By: George F. Eaton II, Esq. is a partner with Rudman & Winchell. He concentrates his practice in the areas of business planning, corporate and securities law.

Dealmaking back in fashion, as CEOs buy growth, by..

01st Feb 2010 , 11:58 PM (0) comments
Attendees are reflected behind a logo at the congress centre of the Alpine resort of Davos, the venue of the World Economic Forum (WEF), January 31, 2010. REUTERS/Christian Hartmann (SWITZERLAND - Tags: POLITICS BUSINESS)

DAVOS, Switzerland (Reuters) - The manic dealmaking of the years before the financial crisis may be some way off, but acquisitions were certainly back on the agenda for the CEOs of many companies attending the World Economic Forum in Davos over the past week.

Deals  |  Davos: China  |  Davos

Savage cost cutting, capital raising and debt refinancing mean that a lot of the more profitable companies now have strong enough balance sheets to be opportunistic if a deal is presented. The debt markets are also open again to help finance deals, and market gains mean their shares can be used as currency in transactions.

Buying growth through purchases may also be more attractive than trying to expand current businesses organically, given concerns about how fast the economies of Europe and the United States will recover this year.

But the CEOs are generally looking for bolt-on acquisitions, not massive deals that transform their businesses.

Take Mike Fries, for example. As chief executive of pay-TV company Liberty Global (LBTYA.O) he is eager to expand beyond the 15 million subscribers Liberty has across 10 countries in Europe.

"We are opportunistic on the M&A front," Fries said. "If something came up that fits us perfectly we would have to look at it."

He said that the strength of high-yield debt markets was fueling such activity. It took less than two days for the company to raise enough money for the $3 billion acquisition of Germany's Unitymedia at the end of last year.

Also in the media sector, Thomson Reuters Corp (TRI.TO)(TRI.N) CEO Thomas Glocer said the company was in a strong position to make acquisitions, thanks in part to its opportunistic refinancing of debt over last summer. Glocer said there was "a ton" of good businesses coming onto the market.

TD Ameritrade Holding Corp (AMTD.O), the second-biggest U.S. discount broker, has been a major consolidator of the industry with 10 deals in about as many years, and its chairman, Joe Moglia, made it clear that was going to continue.

"Literally every day we are trying to look at different opportunities in the market place," he said, and that included eyeing any of its rivals if they come up for sale. "There is probably still some room left in the industry for consolidation," Moglia added.

PLACING BETS

Kraft Foods Inc's (KFT.N) $18.7 billion deal for Cadbury (CBRY.L) was likely to make companies more confident as they consider big deals, said Mark Foster, group chief executive for management consulting at Accenture.
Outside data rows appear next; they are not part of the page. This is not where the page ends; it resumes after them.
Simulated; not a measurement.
{"formula": "Na2MoF8", "space_group": "P1", "property": "relaxed structure and formation energy", "method": {"name": "r²SCAN", "program": "dft", "known_error": "On oxides and halides in our tests, it missed measured formation enthalpies by 0.07 eV per atom and volumes by 1% on average. Its competing phases and elements may have used any of our builds. Put on one zero, their energies agreed within 0.13 meV per atom in nine of ten, but about one magnetic run in fifty ended in another state."}, "notes": ["A learned potential took the relaxation's first steps, and DFT finished it. No distortion of lower symmetry was looked for, except any that an order of spins or orbitals brings, so the crystal may be unstable against one.", "The hull is built from a list of measured and predicted phases of these elements, in the same method. Most of those were relaxed by a learned potential and then loosely by DFT, which in a few left the potential's cell as it was.", "In our tests the cohesive energies of 22 transition metals missed by 0.4 eV per atom on average, and a compound carries its elements' errors in proportion.", "A label such as Na1 counts that element's sites, in the structure's order.", "The formation energy is relative to bcc Na, bcc Mo and F₂ molecules.", "The gap of a halide in r²SCAN is typically 25 to 35% too narrow, by our tests."], "caution": "Some of these results are doubtful; see the notes after them.", "values": {"formation_energy_eV_per_atom": -2.823, "energy_above_hull_meV_per_atom": 0, "cohesive_energy_eV_per_atom": 4.17, "band_gap_eV": 2.95, "gap_is_direct": true, "least_direct_gap_eV": 2.95, "density_g_per_cm3": 3.5, "volume_Å3_per_atom": 12.68, "magnetic_order": "none", "dimensions_of_bonding": 3, "is_polar": true, "nearest_neighbours_Å": {"Mo–F": 1.88, "Na–F": 2.21}, "neighbours": {"Na1 and Na2": "7 F at 2.21 to 2.63 Å [more F from 3.08 Å]", "Mo": "8 F at 1.88 to 2.00 Å [MoF₈ triangular dodecahedron]", "F1, F3, F6 and F7": "1 Mo at 1.91 to 2.00 Å and 2 Na at 2.21 to 2.46 Å", "F2 and F5": "1 Mo at 1.88 Å and 1 Na at 2.35 to 2.42 Å", "F4 and F8": "1 Mo at 1.90 to 1.97 Å and 2 Na at 2.40 to 2.63 Å"}, "shortest_distances_of_other_pairs_Å": {"Na–Mo": 3.51, "Na–Na": 3.65}, "lowest_mixture_of_other_formulas": [{"formula": "MoF6", "space_group": "Pnma", "share_of_atoms": 0.636, "formation_energy_eV_per_atom": -2.687, "structure_is_from": "the Materials Project"}, {"formula": "NaF", "space_group": "Fm-3m", "share_of_atoms": 0.364, "formation_energy_eV_per_atom": -2.951, "structure_is_from": "the Materials Project"}], "energy_above_that_mixture_meV_per_atom": -39}, "structure": {"cell": {"a": 5.108, "b": 5.18, "c": 6.355, "alpha": 113.78, "beta": 108.56, "gamma": 97.23}, "sites": [["Na", "1a", 0, 0, 0], ["Na", "1a", 0.5787, 0.6959, 0.3248], ["Mo", "1a", 0.1957, 0.3461, 0.6518], ["F", "1a", 0.2108, 0.6474, -0.0228], ["F", "1a", 0.3162, 0.0143, 0.5071], ["F", "1a", 0.2808, 0.3916, 0.3824], ["F", "1a", 0.4099, 0.2622, 0.9238], ["F", "1a", 0.5622, 0.6225, 0.8032], ["F", "1a", 0.864, 0.0769, 0.3221], ["F", "1a", 0.9009, 0.1505, 0.7076], ["F", "1a", 0.9769, 0.5965, 0.5847]], "relaxed_in": "r²SCAN", "before_relaxation": {"source": "a guess, made by putting other elements into another crystal's structure, and relaxing or resizing it with learned potentials", "space_group": "P1", "cell": {"a": 5.657, "b": 5.734, "c": 6.263, "alpha": 116.65, "beta": 96.73, "gamma": 112.04}, "sites": [["Na", "1a", 0, 0, 0], ["Na", "1a", 0.4679, 0.8179, 0.3614], ["Mo", "1a", 0.1692, 0.3997, 0.6862], ["F", "1a", 0.1559, 0.6884, 0.0109], ["F", "1a", 0.2852, 0.1107, 0.547], ["F", "1a", 0.2857, 0.4345, 0.4108], ["F", "1a", 0.3435, 0.3817, 0.9657], ["F", "1a", 0.5206, 0.7332, 0.8394], ["F", "1a", 0.872, 0.0804, 0.3552], ["F", "1a", 0.8737, 0.1545, 0.7418], ["F", "1a", 0.9959, 0.5955, 0.6179]]}}, "notes_on_the_results": {"notes": ["The crystal's relaxation moved far from the starting structure.", "Through its 7 F, Na1 shares edges with 2 Na and 3 Mo, and corners with 2 Na and 1 Mo. Through its 7 F, Na2 shares edges with 2 Na and 2 Mo, and corners with 2 Na and 3 Mo. Through its 8 F, Mo shares edges with 5 Na, and corners with 4 Na.", "No moments survive from a start with parallel spins.", "The band gap is direct, at the zone-boundary point k = (0, 0, 0.5). Here k is in the reciprocal axes of the conventional cell."]}, "run_times": {"relaxation_and_ground_state": ["The learned potential PET-MAD, first guess at the structure, which DFT may not use (11 atoms): 14 s on 4 vCPUs (Intel Xeon).", "r²SCAN single point (11 atoms, 4×4×4 k-mesh, spin-polarised): 23 s on 4 vCPUs (Intel Xeon).", "r²SCAN single point (11 atoms, 288 k-points): 10 s on 16 vCPUs (AMD EPYC).", "r²SCAN relaxation, 2 runs (11 atoms): 7 s (80 k-points, 2 steps) and 10 s (4×4×4 k-mesh, 12 steps) on 16 vCPUs (AMD EPYC).", "r²SCAN single point with band energies (11 atoms, 80 k-points, bands at 198 k-points): 10 s on 16 vCPUs (AMD EPYC).", "r²SCAN single point with band energies (11 atoms, 80 k-points, bands at 7 k-points): 9 s on 4 vCPUs (Intel Xeon).", "Together these used 13 vCPU-minutes."]}}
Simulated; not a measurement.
{"formula": "Eu2O2(CN2)", "space_group": "P-3m1", "property": "magnetic ordering temperature, exchange couplings and magnons", "method": {"name": "r²SCAN+U (U = 5.4 eV on Eu) linear response, with a classical Monte Carlo", "program": "The DFT code and UppASD 6.0.2", "known_error": "Our tests had too few crystals with such spins to give its error."}, "notes": ["These values belong to the calculated collinear order, which may well not be the real one, and another order would have others.", "The spins are turned slightly, with all the electrons free to relax, and the energy is mapped on E = −Σ J e·e over pairs of unit vectors, so a positive J favours parallel spins.", "The response is on a k-mesh of 243 points, with 82 empty bands and a smearing of 0.05 eV.", "The Curie–Weiss temperature is much rougher than an ordering temperature, and can have the wrong sign where couplings compete.", "The remaining notes are on the crystal's structure and ground state.", "r²SCAN can make the volume of a compound of divalent Eu 5% too small. It also binds trivalent Eu too weakly, by about 0.6 eV for each Eu atom beyond its usual error, in our test against measurement.", "r²SCAN can choose the wrong magnetic order in a metal."], "caution": "Some of these results are doubtful; see the notes after them.", "structure": {"cell": {"a": 3.812, "c": 8.202}, "sites": [["Eu", "2d", "1/3", "2/3", 0.3188], ["C", "1a", 0, 0, 0], ["O", "2d", "1/3", "2/3", 0.6034], ["N", "2c", 0, 0, 0.1497]], "relaxed_in": "r²SCAN", "starting_structure": "a calculated one from the Materials Project"}, "values": {"curie_temperature_K": null}, "ground_state": {"method": "r²SCAN", "program": "dft", "energy_above_hull_meV_per_atom": 0, "magnetic_order": "ferromagnetic", "kind_of_order_is_decided_in_this_method": false}, "notes_on_the_results": {"notes": ["None of the figures below is given as a value, since its Eu has the moment of the trivalent ion, whose real orbital moment cancels its spin, so that the real crystal may lack the model's spins on Eu.", "In this calculation it is an insulator. Its spins are Eu 6.00 μB, with what they induce around them.", "The chief couplings in meV, each with the first atom's number of such neighbours: Eu–Eu −0.15 (3 at 3.70 Å), +0.04 (6 at 3.81 Å), −0.01 (3 at 5.31 Å), −0.02 (3 at 5.67 Å), −0.04 (3 at 6.84 Å).", "All of one atom's couplings add up to: Eu −0.39 meV. The model fades them out between 7 and 14 Å, and each sum is of the faded ones, though the chief couplings are given whole.", "Cooled in UppASD, the model ends in another collinear order, 0.65 meV per spin below this order. In that state the Eu–Eu pairs at 3.70 Å that are parallel in this order have a mean cosine of −1.00, and the Eu–Eu pairs at 6.84 Å that are parallel in this order have a mean cosine of −1.00.", "In a classical Monte Carlo (UppASD) the cooled state orders at 2.7 K, against 3.5 K in mean field. That state isn't the collinear order that was calculated. Couplings from small turns may not hold so far from the calculated order, so they suggest only that turning some spins would lower it. The Curie–Weiss temperature is −1.5 K for these classical spins, and would be (S + 1)/S times that for quantum spins S with the same magnons.", "In our tests this response put near neighbours' couplings up to about 4 meV too far in favour of the order that it started from. With couplings as weak as these, that can decide whether the order is stable, and raise its temperature and its magnons' energies and speeds.", "The remaining notes are on the crystal's structure and ground state.", "Its Eu has a moment of about 6 μB, which marks it as trivalent, or nearly so. The real trivalent ion has no moment in its ground state, since its orbital moment, which is left out here, cancels its spin. r²SCAN also puts its one empty majority-spin 4f level at or just above the Fermi level, which closes any real gap or makes it far too narrow.", "The magnetic order is undecided, since the lowest states are too close to rank with confidence.", "The gap depends on the order: in r²SCAN and on the same k-points, another state, with opposed spins and no net moment, has a gap of 0.24 eV.", "r²SCAN puts europium's filled 4f states too high, which often closes a gap, and then makes its magnetic order unreliable. In that functional the crystal's electrons nearly fill whole bands, so the real one may well be a semiconductor."]}, "run_times": {"this_property": ["r²SCAN+U single point (7 atoms, 196 k-points, spin-polarised, light settings): 7 s on 4 vCPUs (AMD EPYC).", "r²SCAN+U single point with exchange couplings (7 atoms, 243 k-points, spin-polarised): 83 s on 16 vCPUs (AMD EPYC).", "UppASD, classical Heisenberg Monte Carlo temperature scan with the model's ground state (2 spins and 227 couplings per cell, supercells of some thousands of spins): 28 s on 16 vCPUs (AMD EPYC).", "Together these used 30 vCPU-minutes."]}}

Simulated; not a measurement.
{"formula": "Ba3Al(BO3)3", "space_group": "R-3", "property": "point defect", "of": {"defect": "K on Ba's site"}, "method": {"name": "HSE06 supercell at one k-point, with the atoms held where r²SCAN left them after a search in PBEsol, and corrected for its size", "program": "VASP 6.6.1, with our DFT code for the band gap and the permittivities, and pydefect 0.10.1 for the correction", "known_error": "Only two deep acceptors' levels were checked, which were 0.06 and 0.13 eV deeper than measured; it binds localised holes less deeply than our study in r²SCAN, by up to 2 eV in the widest gaps."}, "notes": ["Charges from +1 to −1 were calculated, in a supercell of 128 atoms whose images lie 12.6 Å apart. There, at one mean-value k-point, away from Γ, VASP relaxed eight defect structures with PBEsol, and then, with r²SCAN, the best at each charge that the defect held. A relaxation stops, often at its first step in the second functional, once it is predicted to gain under 4 meV more in the first or 8 meV in the second, and that gain is counted. One that runs out of steps may have up to 50 meV left. The size correction (after Kumagai and Oba) uses a static permittivity of 10.1 to 10.5 by axis.", "Only the nearest neighbours are listed, so longer bonds may be left out.", "The remaining notes are on the crystal's structure and ground state.", "The gap in r²SCAN is typically 20 to 30% too narrow, by our tests."], "caution": "Some of these results are doubtful; see the notes after them.", "structure": {"cell": {"a": 12.593, "c": 9.005}, "sites": [["Ba", "18f", 0.0377, 0.4717, 0.3012], ["Al", "3a", 0, 0, 0], ["Al", "3b", 0, 0, 0.5], ["B", "18f", 0.051, 0.173, 0.2333], ["O", "18f", 0.0153, 0.2562, 0.1935], ["O", "18f", 0.0268, 0.8914, 0.1315], ["O", "18f", 0.044, 0.1422, 0.3821]], "relaxed_in": "r²SCAN", "starting_structure": "a guess, made by putting other elements into another crystal's structure, and relaxing or resizing it with learned potentials"}, "values": {"host_band_gap_eV": 6.34, "stable_charges": [0, -1], "further_charges_may_be_stable": true, "transition_levels": [{"charges": "0/-1", "above_valence_band_eV": 0.62, "below_conduction_band_eV": 5.72}]}, "ground_state": {"method": "r²SCAN", "program": "our DFT code", "energy_above_hull_meV_per_atom": 2, "magnetic_order": "none"}, "notes_on_the_results": {"notes": ["VASP then ran HSE06 on two of the defect's structures and on the perfect cell, with the atoms held. Those are the states that were stable in r²SCAN or might become so, and the hybrid hasn't tested any other charge. The valence-band top is the perfect cell's highest level, moved by r²SCAN's step from its k-point to the true top, and the gap of 6.3 eV is HSE06's by our DFT code.", "As the Fermi level rises through the gap, the defect's charge goes from 0 to −1. (0/−1) lies 0.62 eV above the valence-band top and 5.72 eV below the conduction-band bottom. No positive state was found to be stable in the gap (but no starting structure put a second hole into the first one's distortion).", "Counting from the valence-band top, the study from r²SCAN's energies, in the same gap, has (0/−1) at 1.35 eV. That study's energy at a charge of 0 isn't plain r²SCAN's, whose self-interaction tends to spread a carrier. The trapped hole's energy is taken from its orbital, as calculated in the same structure without that carrier.", "At a charge of −1, it has 9 O at 2.76 to 2.99 Å and 3 B at 3.01 to 3.15 Å, where Ba had 9 O at 2.72 to 2.96 Å and 3 B at 3.00 to 3.18 Å. At a charge of 0, with one unpaired electron and 83% of the atoms' spin on two O, it has 9 O at 2.78 to 2.92 Å and 3 B at 2.98 to 3.14 Å, where Ba had 9 O at 2.72 to 2.96 Å and 3 B at 3.00 to 3.18 Å.", "With self-interaction taken out, the study in r²SCAN traps a hole 1.35 eV from the valence-band top, at a charge of 0. Methods can differ by half an eV or more on such a carrier, even on one structure.", "HSE06 often makes so wide a gap too narrow, by a few tenths of an eV or, in the widest, by over 2 eV, so levels may lie further from one edge or both than is given, and one just inside the true gap may be missed."]}, "run_times": {"this_property": ["Our DFT code, r²SCAN single point (32 atoms, 3×3×3 k-mesh): 16 s on 4 vCPUs (AMD EPYC).", "Our DFT code, HSE06 single point with band energies (32 atoms, 3×3×3 k-mesh, bands at 1 k-point): 84 s on 16 vCPUs (AMD EPYC).", "Our DFT code, r²SCAN single point with band energies (32 atoms, 54 k-points, bands at 4 k-points): 10 s on 16 vCPUs (AMD EPYC).", "Our DFT code, r²SCAN DFPT Γ-point phonons, permittivity and Born charges with their ground state (32 atoms, 3×3×3 k-mesh, further k-points of its own for the field's response): 43 s on 16 vCPUs (AMD EPYC).", "pydefect, finite-size charge corrections, 18 runs: 2 to 3 s each on 4 vCPUs, summing to 43 s.", "Its runs, timed or not, include those on the perfect crystal, and the semilocal search for the defect's structures."]}}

"Cost cutting and responding to the economic realities remains top of mind for companies, but there are some leading companies that are lifting their heads and starting to place bets," he said.

The heads of three of the biggest private equity companies in the world, Stephen Schwarzman, Henry Kravis and David Rubenstein, made it clear in interviews at Davos that they expect to do more acquisitions. They will also be seeking to sell more of their current holdings through initial public offerings or straight sales to companies.

And deals are not just about bankers' fees and executives' egos. They also create business activity, boosting airlines, hotels and restaurants -- as investment bankers, investors, consultants and auditors take to the road.

"The IPO activity and the canceled projects from last year that are being restarted, the negotiations for things coming up have created a pretty spontaneous increase in demand," said Frits van Paasschen, the CEO of luxury hotel chain Starwood Hotels & Resorts Worldwide Inc (HOT.N).

Brazilian and Chinese companies, bolstered by the relative strength of their economies, are also set to make a significant contribution to the dealmaking.

Brasil Foods (BRFS3.SA), Brazil's biggest pork and poultry producer, is looking for ways to expand around the world, said its co-chairman, Luiz Fernando Furlan. The company was only formed last year after Perdigao took over Sadia -- a transaction still awaiting regulatory approval in Brazil.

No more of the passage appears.